Continuing my exploration of individuals and collectives, loneliness and separation, my recent trip to Japan allowed me to reflect on the meaning of human civilisations. When I visited the war ruins in Hiroshima, Japan, I was deeply touched by every relic and remnant of the past. Humankind has a history of waging wars for various self-righteous reasons yet fails to learn from the aftermath and consequences of mass destruction, so our cruel history continues to repeat itself again and again. During this time of uncertainty, I used ceramic vases to convey humankind’s conflict and civilisation’s fragility. The exquisite craftsmanship of each vase symbolises human wisdom and civilisation, yet the fragile nature of ceramics makes one question whether civilisation furthers humanity’s progression.
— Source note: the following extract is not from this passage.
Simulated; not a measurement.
{"formula": "CaNi2Sn3", "space_group": "C2/m", "property": "Bader charges", "method": {"name": "r²SCAN, with Bader's analysis of the density", "program": "our DFT code", "known_error": "In our tests on over 100 crystals, our DFT code's and VASP's mean charges of an element differed by 0.01 e in the median, and by about 0.3 e at most, in perchlorates, where our DFT code's match a calculation with all the electrons."}, "notes": ["Sites are numbered by element in the order of the structure's list, and are given only where an element's atoms differ by 0.05 e or more.", "A Bader charge is not an oxidation state: in a salt it's usually smaller, and in an alloy it also counts how the atoms share the space.", "Our own script averages the atoms' charges, and gives any maximum of the density on a bond between two like atoms of a non-metal or metalloid to those atoms.", "Electrons between the atoms, as in an electride, count as an atom's unless the density has a maximum there.", "The values leave out spin–orbit coupling."], "values": {"mean_charges_e": {"Ca": 1.4, "Ni": -0.56, "Sn": -0.09}, "charges_of_unlike_sites_e": {"Ni1": -0.62, "Ni2": -0.5, "Ni3": -0.57, "Sn1": -0.26, "Sn2": 0.03, "Sn3": -0.04, "Sn4": -0.13, "Sn5": -0.12}, "mean_basin_volumes_Å3": {"Ca": 14.6, "Ni": 17.2, "Sn": 24.4}}, "structure": {"cell": {"a": 16.94, "b": 4.286, "c": 10.686, "beta": 108.96}, "sites": [["Ca", "2a", 0, 0, 0], ["Ca", "4i", 0.1541, 0, 0.7031], ["Ni", "4i", 0.1971, 0, 0.1167], ["Ni", "4i", 0.3629, 0, 0.5692], ["Ni", "4i", 0.4852, 0, 0.2311], ["Sn", "2d", 0, 0.5, 0.5], ["Sn", "4i", 0.0444, 0, 0.3408], ["Sn", "4i", 0.2274, 0, 0.3797], ["Sn", "4i", 0.3346, 0, 0.062], ["Sn", "4i", 0.3734, 0, 0.8193]], "relaxed_in": "r²SCAN", "starting_structure": "a calculated one from the Alexandria database"}, "ground_state": {"method": "r²SCAN", "program": "our DFT code", "energy_above_hull_meV_per_atom": 105, "magnetic_order": "none"}, "run_times": {"this_property": ["Our DFT code, r²SCAN single point with Bader charges (18 atoms, 288 k-points): 51 s on 16 vCPUs (Intel Xeon)."]}}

I incorporated the facade of buildings into my paintings on ceramic vases as they symbolise the development of human civilisation. Every window tells a different life story. The windows lined up together represent the life of living in a collective, whilst those scattered in the corners represent individuals living alone. All the windows are separate from each other yet connected in their way, similar to the essence of human beings as we live in close proximity, yet we are alone. In the book, The Art of Loving by Erich Fromm, he explains how humans establish relationships with the intent of overcoming and eliminating their fear of separateness and loneliness. However, the advancement of technology has turned all of this into a false proposition, as people who live together no longer share the same connection they once had. Technology has replaced real-world social interactions with online communication, and people in today’s world seem to enjoy a life of seclusion much more.
The introduction of smartphones has made it easier for us to kill time and escape the fear of being alone. Part of the exhibited works is a series of framed drawings emulating small windows the size of our mobile phones. The size of the screens in our hands seems to determine the size of our world. Relying on the technology in our hands, we no longer fear loneliness or worry about separateness. Is the progression of science and technology the solution to our loneliness or another step towards it?
Only through self-growth and inner abundance can the fear of loneliness be fully overcome. The nine independent windows displayed in the exhibition can be understood as a manifestation of a harmonious society whilst highlighting the beauty of each individual’s wonderful life when viewed separately. It is unnecessary to question or deny others’ way of life as individuals and the collective have their unique way of getting along. Humankind is a collective which shows the brilliance of cooperation, whilst the freedom of individuality allows each person to prosper at their own pace. Similarly, there is no need to be afraid in the face of fragile human civilisation and emotionality. Stay loyal to the window you belong to, stay true to yourself and allow how you move forward to determine how you will live in order to fulfil your pursuits. Perhaps it will benefit everyone to bid farewell to humankind’s worldly ambitions.